Skip to content

Data Persistence

Issue

ChromaDB collections are lost when containers restart or when running docker system prune.

Solution

Current Setup

The Docker configuration uses named volumes for persistence: - Development: chroma_data_dev - Production: chroma_data

Prevent Data Loss

Option 1: Selective Pruning (Recommended)

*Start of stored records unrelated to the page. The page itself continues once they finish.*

Relaxed structures from a DFT study of Cl substituting for Si at the Σ5 (310)[001] symmetric tilt grain boundary in fluorite CoSi2

They can include metastable forms and reference structures, such as a clean host or a free molecule. Learned potentials proposed many of the starting structures, and made any amorphous part.

A bicrystal and its third vector (ClCo58Si115), relaxed in r2SCAN:
174
Lattice="10.6311 0 0.0018 0 8.4046 0.0007 0.0042 0.0021 24.855" pbc="T T T"
Co 2.727 0.783 0.03
Si 3.655 7.067 0.006
Co 8.016 0.843 0.062
Si 0.06 6.962 0.963
Si 1.295 2.664 1.147
Si 9.301 2.702 1.141
Si 6.722 2.5 1.174
Si 3.935 2.687 1.155
Co 5.467 6.504 1.214
Co 7.838 4.402 1.833
Si 4.04 0.043 1.969
Si 6.634 0.029 1.978
Si 9.234 0.231 1.963
Si 1.422 0.252 1.953
Co 2.624 4.321 1.969
Co 5.314 1.775 2.719
Co 10.605 1.847 2.803
Si 1.355 5.992 2.822
Si 9.261 5.996 2.783
Si 3.974 5.963 2.872
Si 6.678 6.002 3.001
Si 9.239 3.528 3.613
Co 2.655 7.714 3.633
Si 1.336 3.505 3.662
Si 3.981 3.469 3.666
Si 6.617 3.48 3.654
Co 8.001 7.722 3.668
Co 10.597 5.183 4.447
Si 1.314 0.982 4.49
Si 3.997 0.981 4.492
Si 6.625 0.975 4.498
Si 9.306 1 4.508
Co 5.304 5.144 4.556
Co 2.656 2.644 5.339
Co 7.954 2.66 5.319
Si 1.314 6.861 5.322
Si 3.981 6.861 5.332
Si 9.306 6.87 5.342
Si 6.637 6.873 5.365
Si 1.314 4.349 6.148
Co 5.308 0.146 6.192
Co 10.623 0.146 6.173
Si 3.963 4.32 6.203
Si 6.654 4.335 6.208
Si 9.296 4.344 6.169
Si 1.321 1.822 7.026
Si 3.969 1.812 7.049
Si 9.282 1.83 7.034
Co 2.648 6.027 7.012
Co 7.976 6.042 7.019
Si 6.645 1.824 7.057
Si 1.324 7.707 7.827
Co 0.01 3.516 7.858
Co 5.317 3.514 7.891
Si 3.987 7.692 7.865
Si 6.62 7.695 7.886
Si 9.277 7.739 7.852
Co 2.612 0.946 8.749
Si 1.313 5.218 8.681
Si 3.948 5.17 8.689
Si 6.68 5.175 8.685
Si 9.338 5.234 8.659
Co 7.952 0.97 8.774
Si 3.925 2.694 9.473
Si 9.323 2.654 9.523
Co 10.63 7 9.549
Si 1.294 2.67 9.558
Si 6.645 2.738 9.628
Co 5.305 6.797 9.617
Si 3.976 0.094 10.344
Co 8.113 4.385 10.341
Si 6.589 0.093 10.377
Co 2.599 4.358 10.422
Si 1.31 0.237 10.522
Si 9.253 0.236 10.528
Si 1.369 6.182 11.115
Si 9.217 6.206 11.112
Co 5.174 1.839 11.151
Si 6.67 5.887 11.187
Si 3.906 6.065 11.179
Co 10.575 2.006 11.349
Co 10.63 4.634 12.019
Co 6.555 3.629 12.244
Si 4.235 3.77 12.218
Si 1.801 3.185 12.261
Si 8.777 3.305 12.286
Si 3.366 1.24 12.403
Si 7.001 1.337 12.412
Co 2.622 7.532 12.511
Co 7.885 7.605 12.465
Cl 10.578 1.214 13.375
Co 5.178 1.862 13.628
Si 1.321 5.681 13.567
Si 6.688 5.706 13.571
Si 9.329 5.732 13.563
Si 3.918 5.886 13.601
Co 2.765 3.991 14.275
Co 8.021 4.061 14.38
Si 1.512 8.078 14.441
Si 9.103 8.073 14.407
Si 4.032 8.365 14.404
Si 6.567 8.361 14.386
Co 0.016 6.602 15.205
Co 5.323 6.615 15.156
Si 6.62 2.452 15.297
Si 4.017 2.412 15.429
Si 1.516 2.483 15.401
Si 9.156 2.482 15.413
Co 7.981 0.699 16.044
Co 2.649 0.688 16.086
Si 1.382 4.933 16.068
Si 4.016 4.93 16.094
Si 6.662 4.942 16.095
Si 9.295 4.941 16.095
Co 0.035 3.22 16.853
Si 4.023 7.434 16.943
Si 6.634 7.432 16.931
Si 9.319 7.436 16.945
Co 5.338 3.274 17.008
Si 1.328 7.42 16.96
Si 1.343 1.533 17.802
Si 4.006 1.538 17.813
Si 6.659 1.549 17.778
Si 9.308 1.541 17.786
Co 2.683 5.757 17.762
Co 7.977 5.771 17.777
Si 1.343 4.063 18.596
Si 9.314 4.06 18.571
Co 0.01 8.272 18.618
Co 5.334 8.27 18.639
Si 3.992 4.088 18.662
Si 6.667 4.1 18.658
Co 2.665 2.377 19.465
Co 7.987 2.391 19.463
Si 1.355 6.585 19.466
Si 3.998 6.588 19.502
Si 6.668 6.6 19.498
Si 9.309 6.59 19.465
Si 1.366 0.673 20.3
Si 4.019 0.721 20.336
Si 6.65 0.723 20.323
Si 9.309 0.704 20.278
Co 10.624 4.881 20.252
Co 5.322 4.902 20.371
Si 1.288 3.169 21.103
Si 9.338 3.183 21.126
Si 3.936 3.248 21.15
Si 6.699 3.247 21.154
Co 2.683 7.444 21.21
Co 8.031 7.47 21.198
Si 1.327 5.747 21.889
Si 6.746 5.713 21.938
Co 0.009 1.382 21.999
Si 9.34 5.728 21.955
Co 5.323 1.627 22.077
Si 3.961 5.665 22.094
Co 2.465 4.045 22.816
Si 4.036 8.319 22.824
Si 6.663 8.32 22.793
Co 8.083 4.059 22.892
Si 1.363 8.129 23.011
Si 9.36 8.116 23.014
Si 1.418 2.177 23.56
Si 9.257 2.191 23.55
Si 6.739 2.353 23.624
Si 3.944 2.54 23.631
Co 5.455 6.563 23.578
Co 0.086 6.296 23.74
Co 10.616 3.737 24.403
Si 6.384 4.638 24.664
Co 4.048 4.788 24.685
Si 1.807 5.156 24.83
Si 8.878 5.309 24.779
Si 7.254 7.15 24.831

Relaxed structures: Ba2MgPd4Sb3

One point defect at a time was put into Ba2MgPd4Sb3: Pd vacancy (site 1 of 3); Sb-on-Pd antisite (site 1 of 3). The perfect cell has 40 atoms. Its lattice was held, and the atoms relaxed.

Ba2MgPd4Sb3 (P-4m2), relaxed in r2SCAN:
{"group": "P-4m2", "cell": {"a": 4.705, "c": 10.849}, "sites": [["Ba", "2g", 0, 0.5, 0.2576], ["Mg", "1a", 0, 0, 0], ["Pd", "1c", 0.5, 0.5, 0.5], ["Pd", "1d", 0, 0, 0.5], ["Pd", "2g", 0, 0.5, 0.8758], ["Sb", "1b", 0.5, 0.5, 0], ["Sb", "2g", 0, 0.5, 0.6247]]}

Ba2MgPd4Sb3 (P-4m2), relaxed in PBEsol:
{"group": "P-4m2", "cell": {"a": 4.656, "c": 10.719}, "sites": [["Ba", "2g", 0, 0.5, 0.2566], ["Mg", "1a", 0, 0, 0], ["Pd", "1c", 0.5, 0.5, 0.5], ["Pd", "1d", 0, 0, 0.5], ["Pd", "2g", 0, 0.5, 0.8749], ["Sb", "1b", 0.5, 0.5, 0], ["Sb", "2g", 0, 0.5, 0.6252]]}

Ba2MgPd4Sb3 (P-4m2), relaxed in r2SCAN+SOC:
{"group": "P-4m2", "cell": {"a": 4.704, "c": 10.851}, "sites": [["Ba", "2g", 0, 0.5, 0.2576], ["Mg", "1a", 0, 0, 0], ["Pd", "1c", 0.5, 0.5, 0.5], ["Pd", "1d", 0, 0, 0.5], ["Pd", "2g", 0, 0.5, 0.8759], ["Sb", "1b", 0.5, 0.5, 0], ["Sb", "2g", 0, 0.5, 0.6249]]}

A neutral Pd vacancy (site 1 of 3) in Ba2MgPd4Sb3 (P-4m2), 40-atom cell, relaxed in r2SCAN:
{"group": "I-4m2", "cell": {"a": 9.409, "c": 21.699}, "sites": [["Ba", "8i", 0, 0.2511, 0.8715], ["Ba", "8i", 0, 0.2558, 0.3682], ["Mg", "8g", 0.2486, 0.2486, 0.5], ["Pd", "2d", 0, 0.5, 0.75], ["Pd", "4e", 0, 0, 0.2496], ["Pd", "8h", 0.2492, 0.2508, 0.25], ["Pd", "8i", 0, 0.2492, 0.5626], ["Pd", "8i", 0, 0.2499, 0.0619], ["Sb", "2a", 0, 0, 0], ["Sb", "2b", 0, 0, 0.5], ["Sb", "4f", 0, 0.5, 0.5003], ["Sb", "8i", 0, 0.2439, 0.1875], ["Sb", "8i", 0, 0.2491, 0.6879]]}

A neutral Pd vacancy (site 1 of 3) in Ba2MgPd4Sb3 (P-4m2), 40-atom cell, relaxed in PBEsol:
{"group": "I-4m2", "cell": {"a": 9.312, "c": 21.437}, "sites": [["Ba", "8i", 0, 0.2496, 0.8718], ["Ba", "8i", 0, 0.2545, 0.3692], ["Mg", "8g", 0.2493, 0.2493, 0.5], ["Pd", "2d", 0, 0.5, 0.75], ["Pd", "4e", 0, 0, 0.2499], ["Pd", "8h", 0.25, 0.25, 0.75], ["Pd", "8i", 0, 0.2495, 0.5628], ["Pd", "8i", 0, 0.2502, 0.0629], ["Sb", "2a", 0, 0, 0], ["Sb", "2b", 0, 0, 0.5], ["Sb", "4f", 0, 0.5, 0.5003], ["Sb", "8i", 0, 0.2468, 0.1882], ["Sb", "8i", 0, 0.2498, 0.6874]]}

A neutral Pd vacancy (site 1 of 3) in Ba2MgPd4Sb3 (P-4m2), 40-atom cell, relaxed in r2SCAN+SOC:
{"group": "I-4m2", "cell": {"a": 9.407, "c": 21.703}, "sites": [["Ba", "8i", 0, 0.251, 0.8715], ["Ba", "8i", 0, 0.2557, 0.3682], ["Mg", "8g", 0.2486, 0.2486, 0.5], ["Pd", "2d", 0, 0.5, 0.75], ["Pd", "4e", 0, 0, 0.2497], ["Pd", "8h", 0.2493, 0.2507, 0.25], ["Pd", "8i", 0, 0.2492, 0.5626], ["Pd", "8i", 0, 0.2499, 0.0619], ["Sb", "2a", 0, 0, 0], ["Sb", "2b", 0, 0, 0.5], ["Sb", "4f", 0, 0.5, 0.5003], ["Sb", "8i", 0, 0.2441, 0.1875], ["Sb", "8i", 0, 0.2492, 0.6878]]}

A neutral Sb-on-Pd antisite (site 1 of 3) in Ba2MgPd4Sb3 (P-4m2), 40-atom cell, relaxed in r2SCAN:
{"group": "I-4m2", "cell": {"a": 9.409, "c": 21.699}, "sites": [["Ba", "8i", 0, 0.2485, 0.3721], ["Ba", "8i", 0, 0.2604, 0.8722], ["Mg", "8g", 0.2482, 0.2482, 0.5], ["Pd", "2d", 0, 0.5, 0.75], ["Pd", "4e", 0, 0, 0.25], ["Pd", "8h", 0.2427, 0.2573, 0.25], ["Pd", "8i", 0, 0.2492, 0.5622], ["Pd", "8i", 0, 0.2505, 0.0582], ["Sb", "2a", 0, 0, 0], ["Sb", "2b", 0, 0, 0.5], ["Sb", "2c", 0, 0.5, 0.25], ["Sb", "4f", 0, 0.5, 0.5005], ["Sb", "8i", 0, 0.2276, 0.1795], ["Sb", "8i", 0, 0.2484, 0.688]]}

A neutral Sb-on-Pd antisite (site 1 of 3) in Ba2MgPd4Sb3 (P-4m2), 40-atom cell, relaxed in PBEsol:
{"group": "I-4m2", "cell": {"a": 9.312, "c": 21.437}, "sites": [["Ba", "8i", 0, 0.2488, 0.3725], ["Ba", "8i", 0, 0.26, 0.8728], ["Mg", "8g", 0.2478, 0.2478, 0.5], ["Pd", "2d", 0, 0.5, 0.75], ["Pd", "4e", 0, 0, 0.2509], ["Pd", "8h", 0.2426, 0.2574, 0.25], ["Pd", "8i", 0, 0.2492, 0.563], ["Pd", "8i", 0, 0.2508, 0.0584], ["Sb", "2a", 0, 0, 0], ["Sb", "2b", 0, 0, 0.5], ["Sb", "2c", 0, 0.5, 0.25], ["Sb", "4f", 0, 0.5, 0.5007], ["Sb", "8i", 0, 0.2268, 0.1794], ["Sb", "8i", 0, 0.2491, 0.688]]}

A neutral Sb-on-Pd antisite (site 1 of 3) in Ba2MgPd4Sb3 (P-4m2), 40-atom cell, relaxed in r2SCAN+SOC:
{"group": "I-4m2", "cell": {"a": 9.407, "c": 21.703}, "sites": [["Ba", "8i", 0, 0.2485, 0.3722], ["Ba", "8i", 0, 0.2604, 0.8722], ["Mg", "8g", 0.2482, 0.2482, 0.5], ["Pd", "2d", 0, 0.5, 0.75], ["Pd", "4e", 0, 0, 0.25], ["Pd", "8h", 0.2429, 0.2571, 0.25], ["Pd", "8i", 0, 0.2493, 0.5623], ["Pd", "8i", 0, 0.2505, 0.0583], ["Sb", "2a", 0, 0, 0], ["Sb", "2b", 0, 0, 0.5], ["Sb", "2c", 0, 0.5, 0.25], ["Sb", "4f", 0, 0.5, 0.5005], ["Sb", "8i", 0, 0.2276, 0.1795], ["Sb", "8i", 0, 0.2484, 0.6879]]}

# Safe cleanup - preserves volumes
docker system prune --volumes=false

# Or clean individually
docker container prune
docker image prune
docker network prune

Option 2: Volume Backups

# Check volume status
docker volume ls | grep chroma

# Backup before cleanup
docker run --rm -v health-rec_chroma_data_dev:/source -v $(pwd)/backups:/backup alpine tar czf /backup/chroma_backup_$(date +%Y%m%d).tar.gz -C /source .

Restore Data

# Restore from backup
docker run --rm -v health-rec_chroma_data_dev:/target -v $(pwd)/backups:/backup alpine tar xzf /backup/chroma_backup_YYYYMMDD.tar.gz -C /target

Alternative: Bind Mounts for Development

For guaranteed persistence during development, uncomment the bind mount in docker-compose.dev.yml:

chromadb-dev:
  volumes:
    # - chroma_data_dev:/chroma/chroma        # Named volume
    - ./data/chroma_dev:/chroma/chroma        # Bind mount (uncomment this)

Quick Commands

# Safe restart with data preservation
docker compose --env-file .env.development -f docker-compose.dev.yml down
docker compose --env-file .env.development --profile frontend -f docker-compose.dev.yml up

# Check if data exists
docker exec $(docker compose --env-file .env.development -f docker-compose.dev.yml ps -q chromadb-dev) ls -la /chroma/chroma

Best Practice

Never use docker system prune without the --volumes=false flag to preserve your data.